▶ Exercise description: Please find all lines containing "interstitial" in the listing below and copy them.

Information provided below:

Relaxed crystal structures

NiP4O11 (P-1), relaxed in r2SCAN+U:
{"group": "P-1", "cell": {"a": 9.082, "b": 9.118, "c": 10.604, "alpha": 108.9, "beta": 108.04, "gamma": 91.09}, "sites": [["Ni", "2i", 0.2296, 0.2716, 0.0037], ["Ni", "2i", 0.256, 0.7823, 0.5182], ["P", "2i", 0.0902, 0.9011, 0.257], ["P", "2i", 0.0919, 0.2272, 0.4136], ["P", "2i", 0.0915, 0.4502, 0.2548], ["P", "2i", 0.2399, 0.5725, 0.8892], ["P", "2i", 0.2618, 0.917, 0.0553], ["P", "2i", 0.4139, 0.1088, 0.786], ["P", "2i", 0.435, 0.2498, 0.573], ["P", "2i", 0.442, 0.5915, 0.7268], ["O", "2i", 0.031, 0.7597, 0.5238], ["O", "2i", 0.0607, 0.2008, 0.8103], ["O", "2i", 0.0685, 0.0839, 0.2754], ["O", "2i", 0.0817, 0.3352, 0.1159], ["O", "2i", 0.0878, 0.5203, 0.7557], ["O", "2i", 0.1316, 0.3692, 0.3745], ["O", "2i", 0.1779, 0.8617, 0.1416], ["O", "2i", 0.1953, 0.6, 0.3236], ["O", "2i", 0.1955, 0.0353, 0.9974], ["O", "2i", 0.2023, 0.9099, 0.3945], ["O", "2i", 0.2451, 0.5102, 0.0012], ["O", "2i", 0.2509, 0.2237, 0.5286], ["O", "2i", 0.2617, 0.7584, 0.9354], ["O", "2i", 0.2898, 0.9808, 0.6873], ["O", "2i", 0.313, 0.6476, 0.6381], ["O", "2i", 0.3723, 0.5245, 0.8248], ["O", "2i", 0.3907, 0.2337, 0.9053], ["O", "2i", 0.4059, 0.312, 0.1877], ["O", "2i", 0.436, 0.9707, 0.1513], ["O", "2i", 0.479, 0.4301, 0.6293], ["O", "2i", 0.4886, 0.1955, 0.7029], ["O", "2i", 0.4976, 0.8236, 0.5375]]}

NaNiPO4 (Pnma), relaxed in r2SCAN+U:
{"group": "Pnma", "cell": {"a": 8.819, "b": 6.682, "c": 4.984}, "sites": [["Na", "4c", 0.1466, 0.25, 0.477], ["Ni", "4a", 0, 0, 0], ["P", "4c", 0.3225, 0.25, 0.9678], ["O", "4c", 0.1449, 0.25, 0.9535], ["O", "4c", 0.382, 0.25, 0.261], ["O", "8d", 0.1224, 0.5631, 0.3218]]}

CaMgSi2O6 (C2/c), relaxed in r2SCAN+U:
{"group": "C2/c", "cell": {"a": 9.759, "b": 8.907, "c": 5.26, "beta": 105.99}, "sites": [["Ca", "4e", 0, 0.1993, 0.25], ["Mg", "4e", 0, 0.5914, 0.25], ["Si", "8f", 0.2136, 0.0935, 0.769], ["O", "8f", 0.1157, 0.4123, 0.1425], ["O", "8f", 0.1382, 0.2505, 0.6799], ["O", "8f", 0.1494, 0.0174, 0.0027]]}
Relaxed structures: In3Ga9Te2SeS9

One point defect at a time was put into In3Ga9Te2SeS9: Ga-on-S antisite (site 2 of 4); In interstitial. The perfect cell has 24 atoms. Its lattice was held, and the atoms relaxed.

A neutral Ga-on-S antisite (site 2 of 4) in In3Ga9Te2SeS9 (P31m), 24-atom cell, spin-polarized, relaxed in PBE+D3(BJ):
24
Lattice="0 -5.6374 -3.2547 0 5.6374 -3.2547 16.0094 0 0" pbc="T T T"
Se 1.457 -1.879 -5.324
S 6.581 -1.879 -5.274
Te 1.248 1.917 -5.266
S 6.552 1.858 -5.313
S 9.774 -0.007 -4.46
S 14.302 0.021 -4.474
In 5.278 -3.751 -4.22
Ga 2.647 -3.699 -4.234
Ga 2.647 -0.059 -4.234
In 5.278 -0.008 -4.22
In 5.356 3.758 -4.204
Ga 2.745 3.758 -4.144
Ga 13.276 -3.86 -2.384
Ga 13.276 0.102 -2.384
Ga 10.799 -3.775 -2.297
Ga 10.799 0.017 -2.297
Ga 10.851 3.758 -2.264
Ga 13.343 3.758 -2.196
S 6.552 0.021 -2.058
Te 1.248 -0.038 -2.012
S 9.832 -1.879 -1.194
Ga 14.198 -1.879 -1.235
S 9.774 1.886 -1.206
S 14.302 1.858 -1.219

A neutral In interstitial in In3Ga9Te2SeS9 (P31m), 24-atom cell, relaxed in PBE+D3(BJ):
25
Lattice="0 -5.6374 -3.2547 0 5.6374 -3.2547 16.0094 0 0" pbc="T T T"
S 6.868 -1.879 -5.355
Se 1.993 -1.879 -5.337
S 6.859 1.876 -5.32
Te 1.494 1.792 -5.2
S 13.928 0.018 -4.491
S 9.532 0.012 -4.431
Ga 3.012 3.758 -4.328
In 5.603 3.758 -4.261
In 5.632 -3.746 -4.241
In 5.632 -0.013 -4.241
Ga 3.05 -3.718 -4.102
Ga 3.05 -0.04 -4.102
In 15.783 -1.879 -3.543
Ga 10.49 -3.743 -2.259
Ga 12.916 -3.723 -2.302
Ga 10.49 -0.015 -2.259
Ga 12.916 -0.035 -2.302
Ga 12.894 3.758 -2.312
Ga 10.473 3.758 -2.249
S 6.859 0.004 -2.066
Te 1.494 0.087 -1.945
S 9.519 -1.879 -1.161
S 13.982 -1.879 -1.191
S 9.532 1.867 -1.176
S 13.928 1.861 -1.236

End of Information provided.
Information provided below:

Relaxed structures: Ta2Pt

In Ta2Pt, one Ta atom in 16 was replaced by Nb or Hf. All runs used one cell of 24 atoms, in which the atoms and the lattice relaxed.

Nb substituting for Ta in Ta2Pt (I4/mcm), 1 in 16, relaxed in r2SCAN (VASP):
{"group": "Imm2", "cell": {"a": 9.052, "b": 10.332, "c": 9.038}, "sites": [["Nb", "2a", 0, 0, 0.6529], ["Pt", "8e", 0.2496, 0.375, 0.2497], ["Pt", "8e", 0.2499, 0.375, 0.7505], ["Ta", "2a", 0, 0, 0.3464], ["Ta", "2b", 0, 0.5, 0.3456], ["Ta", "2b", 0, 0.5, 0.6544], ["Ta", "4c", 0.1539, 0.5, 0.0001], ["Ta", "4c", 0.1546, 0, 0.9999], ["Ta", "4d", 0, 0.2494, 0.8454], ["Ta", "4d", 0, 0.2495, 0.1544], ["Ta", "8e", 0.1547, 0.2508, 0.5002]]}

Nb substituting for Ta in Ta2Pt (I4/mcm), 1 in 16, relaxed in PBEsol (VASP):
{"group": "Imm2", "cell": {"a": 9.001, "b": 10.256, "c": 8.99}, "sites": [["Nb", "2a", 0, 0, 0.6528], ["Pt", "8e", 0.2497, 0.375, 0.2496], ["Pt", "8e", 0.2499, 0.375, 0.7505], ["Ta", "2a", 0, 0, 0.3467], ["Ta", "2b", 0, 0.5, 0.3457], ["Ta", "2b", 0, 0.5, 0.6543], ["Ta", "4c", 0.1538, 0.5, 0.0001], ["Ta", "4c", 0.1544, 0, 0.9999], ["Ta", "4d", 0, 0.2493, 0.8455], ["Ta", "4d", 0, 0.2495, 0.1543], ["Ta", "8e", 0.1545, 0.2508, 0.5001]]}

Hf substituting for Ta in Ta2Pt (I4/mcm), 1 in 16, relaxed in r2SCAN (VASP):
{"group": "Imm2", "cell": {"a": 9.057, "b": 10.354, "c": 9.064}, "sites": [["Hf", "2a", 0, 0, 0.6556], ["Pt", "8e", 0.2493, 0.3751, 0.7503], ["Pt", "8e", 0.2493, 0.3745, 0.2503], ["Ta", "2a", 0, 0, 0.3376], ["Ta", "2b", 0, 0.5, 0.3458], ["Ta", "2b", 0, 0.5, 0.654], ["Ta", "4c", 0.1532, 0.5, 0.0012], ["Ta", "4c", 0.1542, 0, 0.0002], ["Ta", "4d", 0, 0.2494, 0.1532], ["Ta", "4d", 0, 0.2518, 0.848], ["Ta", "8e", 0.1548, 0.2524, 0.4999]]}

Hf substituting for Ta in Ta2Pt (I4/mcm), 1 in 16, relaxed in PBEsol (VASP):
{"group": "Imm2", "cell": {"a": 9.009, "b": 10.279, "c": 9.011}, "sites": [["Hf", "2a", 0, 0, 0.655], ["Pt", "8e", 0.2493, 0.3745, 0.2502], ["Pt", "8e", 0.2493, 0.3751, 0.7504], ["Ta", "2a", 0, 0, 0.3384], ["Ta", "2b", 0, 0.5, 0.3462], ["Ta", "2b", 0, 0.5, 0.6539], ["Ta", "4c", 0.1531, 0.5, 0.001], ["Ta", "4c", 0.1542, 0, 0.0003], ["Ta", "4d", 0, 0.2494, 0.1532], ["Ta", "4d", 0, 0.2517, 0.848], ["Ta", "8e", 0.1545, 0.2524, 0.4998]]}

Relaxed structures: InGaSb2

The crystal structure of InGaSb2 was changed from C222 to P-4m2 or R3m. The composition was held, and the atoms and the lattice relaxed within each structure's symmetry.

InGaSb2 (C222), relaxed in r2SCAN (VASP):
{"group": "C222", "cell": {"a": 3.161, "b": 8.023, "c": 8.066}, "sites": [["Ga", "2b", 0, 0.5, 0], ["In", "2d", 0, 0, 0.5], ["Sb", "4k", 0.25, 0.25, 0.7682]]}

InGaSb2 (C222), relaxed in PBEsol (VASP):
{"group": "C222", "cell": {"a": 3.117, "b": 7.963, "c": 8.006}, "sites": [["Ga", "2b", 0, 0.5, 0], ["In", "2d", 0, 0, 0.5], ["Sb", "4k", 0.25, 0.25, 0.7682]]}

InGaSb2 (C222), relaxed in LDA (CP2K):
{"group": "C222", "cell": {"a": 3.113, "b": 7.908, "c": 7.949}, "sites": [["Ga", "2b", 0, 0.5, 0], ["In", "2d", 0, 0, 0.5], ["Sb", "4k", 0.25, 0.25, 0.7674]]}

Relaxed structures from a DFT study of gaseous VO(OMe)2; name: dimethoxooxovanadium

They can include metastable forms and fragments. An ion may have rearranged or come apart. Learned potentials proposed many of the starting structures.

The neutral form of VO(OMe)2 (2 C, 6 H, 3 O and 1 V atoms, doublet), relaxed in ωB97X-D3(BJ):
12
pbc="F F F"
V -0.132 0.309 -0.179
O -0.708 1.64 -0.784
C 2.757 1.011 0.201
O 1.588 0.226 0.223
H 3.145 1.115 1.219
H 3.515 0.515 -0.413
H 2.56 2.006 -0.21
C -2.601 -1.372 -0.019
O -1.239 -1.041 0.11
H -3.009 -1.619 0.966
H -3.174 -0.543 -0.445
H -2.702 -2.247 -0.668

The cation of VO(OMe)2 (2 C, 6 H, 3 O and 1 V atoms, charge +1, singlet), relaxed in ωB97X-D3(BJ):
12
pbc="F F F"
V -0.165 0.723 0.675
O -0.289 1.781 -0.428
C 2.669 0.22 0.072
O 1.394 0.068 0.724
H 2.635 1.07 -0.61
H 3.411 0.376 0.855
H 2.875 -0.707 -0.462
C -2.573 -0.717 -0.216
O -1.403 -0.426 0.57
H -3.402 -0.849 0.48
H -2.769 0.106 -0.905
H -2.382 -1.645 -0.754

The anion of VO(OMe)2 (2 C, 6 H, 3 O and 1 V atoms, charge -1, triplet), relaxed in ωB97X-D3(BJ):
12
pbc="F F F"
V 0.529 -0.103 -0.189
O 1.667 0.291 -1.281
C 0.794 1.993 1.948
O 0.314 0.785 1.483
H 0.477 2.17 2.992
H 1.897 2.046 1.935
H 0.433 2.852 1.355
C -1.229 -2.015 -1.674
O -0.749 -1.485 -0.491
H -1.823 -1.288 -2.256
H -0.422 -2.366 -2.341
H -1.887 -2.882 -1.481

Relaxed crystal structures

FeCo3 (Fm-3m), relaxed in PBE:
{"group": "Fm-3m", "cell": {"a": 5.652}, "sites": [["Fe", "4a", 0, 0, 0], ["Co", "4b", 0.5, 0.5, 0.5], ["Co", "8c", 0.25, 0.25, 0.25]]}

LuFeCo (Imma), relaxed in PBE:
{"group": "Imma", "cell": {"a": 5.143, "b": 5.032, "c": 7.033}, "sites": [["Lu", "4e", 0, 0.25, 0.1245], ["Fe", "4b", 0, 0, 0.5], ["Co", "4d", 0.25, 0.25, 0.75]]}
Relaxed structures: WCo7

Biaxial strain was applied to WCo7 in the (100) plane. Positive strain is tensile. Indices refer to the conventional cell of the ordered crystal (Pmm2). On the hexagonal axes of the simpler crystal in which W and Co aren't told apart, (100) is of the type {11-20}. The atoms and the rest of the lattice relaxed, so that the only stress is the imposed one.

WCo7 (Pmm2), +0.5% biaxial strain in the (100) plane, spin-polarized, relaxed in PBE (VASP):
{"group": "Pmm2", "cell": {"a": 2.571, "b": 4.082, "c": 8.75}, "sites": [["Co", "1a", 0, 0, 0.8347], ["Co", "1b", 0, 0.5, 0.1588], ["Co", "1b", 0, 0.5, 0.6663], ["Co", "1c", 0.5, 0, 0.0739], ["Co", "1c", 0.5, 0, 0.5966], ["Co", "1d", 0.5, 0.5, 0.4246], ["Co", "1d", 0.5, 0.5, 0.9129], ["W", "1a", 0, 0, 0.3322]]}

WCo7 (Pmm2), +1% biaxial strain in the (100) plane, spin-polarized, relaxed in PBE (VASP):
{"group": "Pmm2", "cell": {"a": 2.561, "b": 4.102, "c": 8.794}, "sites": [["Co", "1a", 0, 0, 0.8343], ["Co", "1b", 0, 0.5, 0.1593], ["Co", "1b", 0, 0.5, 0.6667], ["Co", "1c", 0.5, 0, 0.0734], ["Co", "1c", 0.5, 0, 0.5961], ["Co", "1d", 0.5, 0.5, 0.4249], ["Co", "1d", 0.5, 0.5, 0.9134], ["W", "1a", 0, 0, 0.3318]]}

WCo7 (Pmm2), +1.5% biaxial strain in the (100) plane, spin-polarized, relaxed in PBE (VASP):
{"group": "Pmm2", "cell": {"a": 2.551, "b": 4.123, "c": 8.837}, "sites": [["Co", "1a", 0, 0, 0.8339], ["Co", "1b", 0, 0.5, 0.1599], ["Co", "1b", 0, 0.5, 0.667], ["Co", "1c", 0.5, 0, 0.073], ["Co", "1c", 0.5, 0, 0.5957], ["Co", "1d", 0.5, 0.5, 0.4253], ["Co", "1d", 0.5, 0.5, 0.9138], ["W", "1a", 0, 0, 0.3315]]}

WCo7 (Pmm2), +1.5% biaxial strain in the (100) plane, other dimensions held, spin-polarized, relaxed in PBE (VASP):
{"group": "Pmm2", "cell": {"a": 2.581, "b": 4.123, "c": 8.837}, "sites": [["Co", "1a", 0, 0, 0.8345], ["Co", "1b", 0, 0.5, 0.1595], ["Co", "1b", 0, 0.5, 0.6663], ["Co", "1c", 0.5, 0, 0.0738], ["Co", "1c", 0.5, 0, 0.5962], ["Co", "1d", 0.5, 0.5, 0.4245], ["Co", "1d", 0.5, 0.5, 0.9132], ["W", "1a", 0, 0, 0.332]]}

End of Information provided.

▶ Solution:
One point defect at a time was put into In3Ga9Te2SeS9: Ga-on-S antisite (site 2 of 4); In interstitial. The perfect cell has 24 atoms. Its lattice was held, and the atoms relaxed.
A neutral In interstitial in In3Ga9Te2SeS9 (P31m), 24-atom cell, relaxed in PBE+D3(BJ):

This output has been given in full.